Simulated Adsorption and Characterization of Novel Nanoporous Polymers

Monday, November 8, 2010: 1:06 PM
250 A Room (Salt Palace Convention Center)
Gregory S. Larsen, Materials Science and Engineering, The Pennsylvania State University, University Park, PA, Ping Lin, Materials Research Institute, Pennsylvania State University-University Park, University Park, PA and Coray M. Colina, Department of Materials Science and Engineering, Pennsylvania State University, University Park, PA

Polymers of intrinsic microporosity (PIMs) are a new class of porous polymer based on the simple design principle of combining monomers that are both rigid and non-planar or non-linear [1]. These structural conditions inhibit space efficient packing and give the polymers their microporosity, but put no limitation on the chemical structure of the monomers.

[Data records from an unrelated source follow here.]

Calculated properties

HSE06 run on Li5SbS in No. 109 finished: theoretical least direct gap = 2.43 eV
r²SCAN+U run on CsCoMn2O6 in No. 12 finished: theoretical least direct gap = 2.65 eV
HSE06 run on CsAgBr2 in P4/nmm finished: theoretical least direct gap = 3.62 eV
r²SCAN+rVV10 run on KTaCl6 in C2/c finished: theoretical least direct gap = 3.02 eV
HSE06 run on YZrO2N in No. 15 finished: theoretical least direct gap = 3.68 eV
HSE06 run on Sr2Hg2Te3F2 in I-4m2 finished: theoretical least direct gap = 1.28 eV
r²SCAN+rVV10 run on hydronium alunite (Al3H9S2O15) in No. 160 finished: theoretical least direct gap = 6.73 eV
HSE06 run on Ba2ZnBi2 in No. 72 finished: theoretical least direct gap = 0.82 eV
HSE06 run on claudetite (As2O3) in P21/c finished: theoretical least direct gap = 5.23 eV [experiment: band gap = 4.0 eV (monoclinic)]
HSE06 run on LiLuGe2O6 in No. 146 finished: theoretical least direct gap = 6.23 eV
r²SCAN run on LuScF6 in Fm-3m finished: theoretical least direct gap = 6.74 eV
r²SCANh run on WSb2O6 in No. 2 finished: theoretical least direct gap = 2.49 eV, theoretical band gap with spin-orbit coupling = 2.47 eV, density = 6.81 g/cm³, energy above competing phases = -18 meV/atom [experiment: WSb2O6 (tungstibite, P21212): density = 6.9 g/cm³ (single crystal); WSb2O6 (P-1): band gap = 2.38 eV (nanostructure, UV-vis absorption edge of a suspension), band gap = 2.42 eV (nanostructure, UV-vis absorption edge of a suspension)]
r²SCAN run on CaSiN2 in Pna21 finished: theoretical least direct gap = 3.97 eV [experiment: CaSiN2 (orthorhombic, Pbca): optical gap = 4.16 eV (powder, diffuse reflection spectrum)]
r²SCAN+rVV10 run on B2O3 in No. 8, spin-restricted finished: theoretical least direct gap = 7.50 eV
r²SCAN+U run on Sr2TiVO6 in No. 127 finished: theoretical least direct gap = 0.42 eV
r²SCAN+U+rVV10 run on NaFeCl4 in No. 36 finished: theoretical least direct gap = 2.07 eV
r²SCAN run on Mg3ScN3 in No. 148 finished: theoretical least direct gap = 2.66 eV
GGA-PBE run on NaBaPdH3 in No. 194 finished: theoretical least direct gap = 1.84 eV
HSE06 run on LiGaGeSe4 in No. 82 finished: theoretical least direct gap = 2.93 eV
HSE06 run on BiAuS2 in P21/m finished: theoretical least direct gap = 1.82 eV
HSE06 run on Mg2PtO4 in No. 65 finished: theoretical least direct gap = 3.70 eV
r²SCAN+rVV10 run on MgSeO3·6H2O in No. 146 finished: theoretical least direct gap = 5.55 eV
HSE06 run on AgMnF3 in No. 140 finished: theoretical least direct gap = 2.53 eV, density = 5.28 g/cm³
HSE06 run on BaTa2O6 in No. 162 finished: theoretical least direct gap = 6.14 eV [experiment: BaTa2O6 (tetragonal, P4/mbm): band gap = 3.8 eV]
GGA-PBE run on Re3S3ICl2 in No. 2 finished: theoretical least direct gap = 2.00 eV
r²SCAN run on PON in Cc finished: theoretical least direct gap = 5.92 eV
HSE06 run on AgCN in No. 160 finished: theoretical least direct gap = 4.68 eV
HSE06 run on LiCuO in No. 139 finished: theoretical least direct gap = 3.06 eV, density = 4.19 g/cm³, energy above competing phases = -17 meV/atom
HSE06+D3 run on demicheleite-(Cl) (BiSCl) finished: theoretical least direct gap = 2.58 eV, density = 6.26 g/cm³, energy above competing phases = -27 meV/atom [experiment: band gap = 1.89 eV (experimental value quoted from Springer Materials), density = 6.04 g/cm³ (298 K, X-ray)]
HSE06 run on K2AgAuO4 in No. 71 finished: theoretical least direct gap = 3.03 eV
HSE06 run on RuOF3 in No. 9 finished: theoretical least direct gap = 2.48 eV, density = 4.54 g/cm³
HSE06 run on KNaAg2(CO3)2 in Cm finished: theoretical least direct gap = 2.97 eV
First-principles data

Crystal	Symmetry	System	Method	Result
Pt2NiCuAl6	No. 8	Zn_Pt (next to 8 Al, 2 Cu and 1 Pt), 1 out of 6	hybrid DFT (HSE06)	density of states within about 0.4 eV of the Fermi energy 0.165 states/eV per atom
Ru5Rh	No. 12	(1 0 0) facet, 12.3 Å thick	DFT (PBEsol)	WF 5.19 eV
amorphous Ti37Al35Hf28 oxide
functional: r²SCAN
remark: a learned potential made the glass
ε(0): 18.226

a-SiO2-Li2O-Al2O3 (molar ratio 69.3:19:11.8)
functional: r²SCAN
remark: a learned potential made the glass
ε(0): 5.965

a-Se74Ge26
functional: r²SCAN
remark: a learned potential made the glass
ε(0): 7.963

amorphous Ti64Ge36 oxide
functional: r²SCAN
remark: a learned potential made the glass
ε(0): 16.218

amorphous Si71Ba29 oxide
functional: r²SCAN
remark: a learned potential made the glass
ε(0): 7.498

a-HfO2-ZrO2-Ta2O5 (molar ratio 45.7:40:14.3)
functional: r²SCAN
remark: a learned potential made the glass
ε(0): 21.210

a-SnO2-Al2O3-In2O3 (molar ratio 66.7:20.7:12.7)
functional: r²SCAN
remark: a learned potential made the glass
ε(0): 13.127

a-Al2O3-SiO2 (molar ratio 37:63)
functional: r²SCAN
remark: a learned potential made the glass
ε(0): 6.142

| formula | space group | case | functional | γ_surf [J m⁻²] |
|---|---|---|---|---|
| Li₃GdSb₂ (011̄1) surface | P3̄m1 | - | r2SCAN | 0.6 |
| Ti₂Sn₃O₁₀ (110) surface | P4̄2₁m | - | r2SCAN | 1.0 |
| Mg₇Zn₁₆GeS₂₄ (010) surface | Pm | - | r2SCAN | 0.4 |
| Ti4MoCo | Cmmm | (001) surface | r2SCAN | 2.0 |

With MACE-MPA-0 (machine-learned potential), we obtain for orthorhombic Ta6CrMo5 (No. 71) an average volume per atom of 17 Å3/atom.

Within LAK on r2SCAN geometries, a Ga atom (bonded to 5 O; 3.85 Å from the defect) at an O vacancy holding one H (charge -1; as H on metal; the missing O was bonded to 1 In, 1 Ga and 2 Zn; nearest metals Zn at 1.9 Å, Ga at 1.9 Å, In at 2.3 Å, Zn at 2.4 Å and Ga at 3.5 Å) in low-density a-InGaZnO4 (ρ = 5.53 g/cm³) (remark: such values missed their lab check; a learned potential made the glass; it may ionize in a larger cell; metals trap two of the electrons, and in HSE06 such forms are almost never as stable as charge +1) is found to have a quadrupole coupling C_Q of ⁷¹Ga of 8.8 MHz.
Simulation summary

HfZrMoCo (space group P4mm) by SCAN (remark: doubtful: it includes the strain energy of another functional's geometry) → ΔH_f -0.22 eV/atom
Pb2CdSnTe4 (space group No. 99), (110)-plane biaxial strain: -2.4%, cell clamped out of plane by DFT-PBEsol → DOS within ~0.2 eV of E_F 0.133 states/eV per atom, E_strain 16.04 meV/atom, average in-plane stress (tensile positive) -3.665 GPa
Ba2CoZnN (space group No. 123) by SevenNet-l3i5 (machine-learned potential) → G_H 24.53 GPa, polycrystalline Young's modulus (Hill) 61.79 GPa, elastic constant C11 71.13 GPa, elastic constant C12 11.99 GPa, elastic constant C13 14.73 GPa, elastic constant C33 202.4 GPa
Ta3Pd2 (space group I4/mmm), -2% biaxial strain in the (001) plane by DFT-HSE06 → DOS within ~0.2 eV of E_F 0.504 states/eV per atom, average in-plane stress (tensile positive) -5.589 GPa
Cs3Ag2Br (space group No. 123) by SevenNet-l3i5 (machine-learned potential) (remark: without LO-TO splitting) → highest Γ-point phonon frequency 75 cm-1
ordered In0.75Ga0.25Se (space group No. 160), ε_biax = -1.5% in the (0001) plane by r2SCAN+D3(BJ) → E_strain 3.773 meV/atom, average in-plane stress (tensile positive) -1.460 GPa
NaAlSeS (space group C2) by DFT-r2SCAN → effective mass of electrons 0.27 m_0
TiVZn4 (space group No. 216) by DFT-PBEsol (remark: not the ground state; without LO-TO splitting) → highest Γ-point phonon frequency 354 cm-1
CSe (space group Pnma) by vdW-DF2 (remark: without LO-TO splitting) → highest Γ-point phonon frequency 986 cm-1
BaGa6 (space group No. 123) by optPBE-vdW → DOS within ~0.2 eV of E_F 0.421 states/eV per atom
FeCo2Pd (space group No. 99) by WC → net spin moment 1.59 μ_B/atom
RhAg4 (space group No. 87) by BLYP → calculated band gap 0.00 eV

Crystal	Space group	Theory	Result	observed
Tl2TeI6	#14	r2SCAN+rVV10	lattice constant a 7.682 Å; lattice constant b 8.340 Å; lattice constant c 13.541 Å; cell angle β 123.75 degrees	a = 7.765, b = 8.174, c = 13.756 Å (X-ray powder diffraction, on the paper's own axes)
Sr2Si5N8	#31	r2SCANh	lattice constant a 5.696 Å; lattice constant b 6.822 Å; lattice constant c 9.311 Å	-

The potential for a wide variety of chemistries combined with the high surface areas make PIMs a novel material to address a variety of issues such as gas storage, separations, purification, and catalysis. To date, a variety of PIMs have been synthesized in both networked and non networked forms. The aim of this research is to develop a thorough understanding of the adsorption process in PIMs, by comparing the physical characteristics and adsorption behavior of a family of related non-networked PIMs based on the PIM-1 structure. PIM-1 consists of a backbone of fused aromatic rings and a spirobisindane which adds the non-linear site of contortion. By substituting the backbone nitrile functional groups with fluorine or an aromatic nitrogen, the so called KJM 98, 99, and 100 set of PIMs have been synthesized. Likewise, by adjusting the spirocenter functional groups to carbonyl oxygens, PIM-1c is obtained [2]. Recently we had studied PIM-1 by both molecular simulations and experiments [3]. Here, we characterized by molecular simulations KJM 98 and PIM-1c. First, we carefully parameterize the polymers using ab initio methods to determine the charge distribution using the HF/6-31G* basis set. Second, a molecular dynamics relaxation process is used [4] to develop highly realistic simulation samples of each PIM. Third, all samples are characterized by surface areas and pore size distributions which highlight the structural differences produced by each functional modification. Finally, the adsorptive behavior of each PIM sample is predicted by grand canonical Monte Carlo adsorption simulations of methane and several other gases. These predictions are expected to guide future experimental work, and thus aid in the rational design of novel PIMs for use in adsorptive storage and separations technology.

References:

1.Neil B. McKeown and Peter M. Budd. “Polymers of intrinsic microporosity (PIMs): organic materials for membrane separations, heterogeneous catalysis and hydrogen storage.” Chem. Soc. Rev. 2006, 35, 675-683

2.Mariolino Carta, Kadhum J. Msayib, Peter M. Budd, and Neil B. McKeown. “Novel Spirobisindanes for Use as Precursors to Polymers of Intrinsic Microporosity.” Org. Lett. 2008, 10(13), 2641-2643

3.Gregory Larsen, PingLin, Flor R. Siperstein and Coray Colina. “Methane Adsorption in Polymer of Intrinsic Microporosity 1.” Adsorption. 2010. Submitted.

4.Nikos Ch. Karayiannis, Vlasis G. Mavrantzas, and Doros N. Theodorou. “Detailed Atomistic Simulation of the Segmental Dynamics and Barrier Properties of Amorphous Poly(ethylene terephthalate) and Poly(ethylene isophthalate).” Macromol. 2004, 37(8), 2978-2995.